PROBLEM » Repeat the records below line by line, exactly, finishing on the line that contains "When SrTiO3 (Pm-3m)".

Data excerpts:
--- --- ---
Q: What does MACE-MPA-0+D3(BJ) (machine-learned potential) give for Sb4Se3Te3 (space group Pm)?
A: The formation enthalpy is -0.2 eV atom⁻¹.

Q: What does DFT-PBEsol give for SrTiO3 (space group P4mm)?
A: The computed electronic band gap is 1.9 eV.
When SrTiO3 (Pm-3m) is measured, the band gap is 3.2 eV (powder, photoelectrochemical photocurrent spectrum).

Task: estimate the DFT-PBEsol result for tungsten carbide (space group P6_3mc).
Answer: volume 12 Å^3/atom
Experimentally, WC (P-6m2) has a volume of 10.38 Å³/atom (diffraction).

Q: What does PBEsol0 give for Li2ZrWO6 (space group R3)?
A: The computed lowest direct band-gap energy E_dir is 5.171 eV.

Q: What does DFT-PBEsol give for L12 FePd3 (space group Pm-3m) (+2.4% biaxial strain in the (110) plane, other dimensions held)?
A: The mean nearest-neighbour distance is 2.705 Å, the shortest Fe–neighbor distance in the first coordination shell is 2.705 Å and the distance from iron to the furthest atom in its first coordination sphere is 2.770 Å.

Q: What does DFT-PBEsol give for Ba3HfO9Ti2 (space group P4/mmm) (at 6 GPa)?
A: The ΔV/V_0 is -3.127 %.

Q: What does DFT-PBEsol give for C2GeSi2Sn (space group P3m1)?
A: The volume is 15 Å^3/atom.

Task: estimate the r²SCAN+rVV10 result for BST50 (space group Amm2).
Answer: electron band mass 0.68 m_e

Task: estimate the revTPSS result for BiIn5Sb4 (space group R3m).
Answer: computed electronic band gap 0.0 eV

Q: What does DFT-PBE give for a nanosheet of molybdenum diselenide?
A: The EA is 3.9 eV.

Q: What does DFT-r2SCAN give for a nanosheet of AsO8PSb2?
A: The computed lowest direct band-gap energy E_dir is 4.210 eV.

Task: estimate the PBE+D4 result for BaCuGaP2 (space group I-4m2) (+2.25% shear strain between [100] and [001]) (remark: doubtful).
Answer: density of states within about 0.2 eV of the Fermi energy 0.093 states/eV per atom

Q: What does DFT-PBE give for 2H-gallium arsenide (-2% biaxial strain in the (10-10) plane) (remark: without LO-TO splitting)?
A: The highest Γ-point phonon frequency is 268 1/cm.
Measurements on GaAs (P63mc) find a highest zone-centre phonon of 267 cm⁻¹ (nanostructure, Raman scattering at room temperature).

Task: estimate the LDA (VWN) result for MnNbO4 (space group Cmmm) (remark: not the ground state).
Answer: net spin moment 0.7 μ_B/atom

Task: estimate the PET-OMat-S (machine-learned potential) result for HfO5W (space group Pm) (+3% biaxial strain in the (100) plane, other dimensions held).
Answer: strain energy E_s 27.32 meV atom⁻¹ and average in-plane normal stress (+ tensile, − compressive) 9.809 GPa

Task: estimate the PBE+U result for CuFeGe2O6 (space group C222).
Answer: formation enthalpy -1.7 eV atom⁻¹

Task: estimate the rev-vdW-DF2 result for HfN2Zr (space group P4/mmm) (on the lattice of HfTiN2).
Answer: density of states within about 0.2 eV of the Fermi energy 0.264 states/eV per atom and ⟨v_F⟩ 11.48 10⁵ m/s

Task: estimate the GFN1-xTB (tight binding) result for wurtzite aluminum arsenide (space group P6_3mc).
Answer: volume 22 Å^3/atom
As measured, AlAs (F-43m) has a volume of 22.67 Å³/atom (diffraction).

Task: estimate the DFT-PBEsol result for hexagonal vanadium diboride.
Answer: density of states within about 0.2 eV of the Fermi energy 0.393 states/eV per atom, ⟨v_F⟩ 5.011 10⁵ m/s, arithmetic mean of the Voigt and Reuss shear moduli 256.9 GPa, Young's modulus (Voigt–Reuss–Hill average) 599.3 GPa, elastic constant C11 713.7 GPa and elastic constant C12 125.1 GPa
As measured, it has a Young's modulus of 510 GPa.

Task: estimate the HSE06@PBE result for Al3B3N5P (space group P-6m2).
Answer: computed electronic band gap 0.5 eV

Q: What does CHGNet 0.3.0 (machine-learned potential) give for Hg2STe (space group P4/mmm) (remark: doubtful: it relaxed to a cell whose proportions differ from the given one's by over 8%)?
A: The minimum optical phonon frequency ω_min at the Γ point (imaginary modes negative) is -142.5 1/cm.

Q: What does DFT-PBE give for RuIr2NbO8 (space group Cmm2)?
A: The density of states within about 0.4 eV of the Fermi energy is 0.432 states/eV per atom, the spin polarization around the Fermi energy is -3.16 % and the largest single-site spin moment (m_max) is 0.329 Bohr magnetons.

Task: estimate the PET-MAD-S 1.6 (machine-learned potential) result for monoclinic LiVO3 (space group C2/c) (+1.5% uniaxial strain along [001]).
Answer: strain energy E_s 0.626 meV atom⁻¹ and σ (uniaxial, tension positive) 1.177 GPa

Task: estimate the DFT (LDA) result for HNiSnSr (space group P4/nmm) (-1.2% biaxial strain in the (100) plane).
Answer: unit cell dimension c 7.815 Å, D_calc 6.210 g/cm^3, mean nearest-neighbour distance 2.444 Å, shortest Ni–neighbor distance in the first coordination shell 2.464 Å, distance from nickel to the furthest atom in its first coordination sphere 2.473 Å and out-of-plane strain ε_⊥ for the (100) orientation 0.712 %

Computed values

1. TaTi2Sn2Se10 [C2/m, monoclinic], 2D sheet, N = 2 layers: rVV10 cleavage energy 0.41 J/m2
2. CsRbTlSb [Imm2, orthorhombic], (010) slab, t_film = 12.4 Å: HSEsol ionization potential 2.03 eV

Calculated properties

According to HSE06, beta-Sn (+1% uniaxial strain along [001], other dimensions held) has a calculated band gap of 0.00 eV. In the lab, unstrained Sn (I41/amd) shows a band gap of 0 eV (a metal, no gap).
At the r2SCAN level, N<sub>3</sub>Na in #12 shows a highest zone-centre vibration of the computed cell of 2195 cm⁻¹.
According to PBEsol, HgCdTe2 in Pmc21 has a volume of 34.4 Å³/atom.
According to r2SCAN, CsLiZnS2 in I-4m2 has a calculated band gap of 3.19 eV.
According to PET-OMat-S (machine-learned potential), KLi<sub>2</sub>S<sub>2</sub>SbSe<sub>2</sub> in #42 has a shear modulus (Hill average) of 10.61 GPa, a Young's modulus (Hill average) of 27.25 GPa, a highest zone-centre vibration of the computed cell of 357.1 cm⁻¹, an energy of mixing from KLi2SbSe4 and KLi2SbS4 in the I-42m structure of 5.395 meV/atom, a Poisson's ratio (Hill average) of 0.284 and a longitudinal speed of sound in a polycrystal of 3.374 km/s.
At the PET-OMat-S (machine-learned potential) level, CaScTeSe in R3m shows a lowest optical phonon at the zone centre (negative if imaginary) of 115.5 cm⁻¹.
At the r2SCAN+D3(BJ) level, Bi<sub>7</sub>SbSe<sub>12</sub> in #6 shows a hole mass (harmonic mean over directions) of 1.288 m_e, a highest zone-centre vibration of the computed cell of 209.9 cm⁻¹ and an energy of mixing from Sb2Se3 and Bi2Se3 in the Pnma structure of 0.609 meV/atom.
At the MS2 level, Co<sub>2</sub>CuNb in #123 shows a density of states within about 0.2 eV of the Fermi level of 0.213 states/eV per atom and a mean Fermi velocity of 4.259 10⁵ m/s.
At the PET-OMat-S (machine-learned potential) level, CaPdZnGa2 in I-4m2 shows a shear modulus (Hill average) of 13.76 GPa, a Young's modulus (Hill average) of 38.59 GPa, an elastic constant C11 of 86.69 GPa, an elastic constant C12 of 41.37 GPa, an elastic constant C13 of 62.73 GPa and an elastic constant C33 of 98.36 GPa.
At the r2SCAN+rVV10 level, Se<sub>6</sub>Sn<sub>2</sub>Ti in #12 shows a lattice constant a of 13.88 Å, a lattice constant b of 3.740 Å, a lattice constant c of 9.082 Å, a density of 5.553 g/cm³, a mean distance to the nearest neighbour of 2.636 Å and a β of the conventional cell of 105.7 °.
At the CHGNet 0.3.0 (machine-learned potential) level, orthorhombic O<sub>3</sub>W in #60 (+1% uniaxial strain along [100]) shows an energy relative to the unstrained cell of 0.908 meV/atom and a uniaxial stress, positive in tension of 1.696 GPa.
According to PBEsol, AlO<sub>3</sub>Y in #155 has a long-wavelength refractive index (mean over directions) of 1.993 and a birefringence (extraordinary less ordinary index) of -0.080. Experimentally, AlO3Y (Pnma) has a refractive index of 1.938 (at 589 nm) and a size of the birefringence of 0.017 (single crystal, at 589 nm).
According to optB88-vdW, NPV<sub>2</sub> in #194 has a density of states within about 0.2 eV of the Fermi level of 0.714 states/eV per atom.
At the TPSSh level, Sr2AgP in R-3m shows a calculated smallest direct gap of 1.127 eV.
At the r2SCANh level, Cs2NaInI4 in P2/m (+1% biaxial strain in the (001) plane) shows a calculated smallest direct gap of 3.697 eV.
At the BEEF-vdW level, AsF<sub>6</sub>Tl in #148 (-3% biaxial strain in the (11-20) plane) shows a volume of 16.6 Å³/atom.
--- --- ---
ANSWER BELOW »
Q: What does MACE-MPA-0+D3(BJ) (machine-learned potential) give for Sb4Se3Te3 (space group Pm)?
A: The formation enthalpy is -0.2 eV atom⁻¹.

Q: What does DFT-PBEsol give for SrTiO3 (space group P4mm)?
A: The computed electronic band gap is 1.9 eV.
When SrTiO3 (Pm-3m) is measured, the band gap is 3.2 eV (powder, photoelectrochemical photocurrent spectrum).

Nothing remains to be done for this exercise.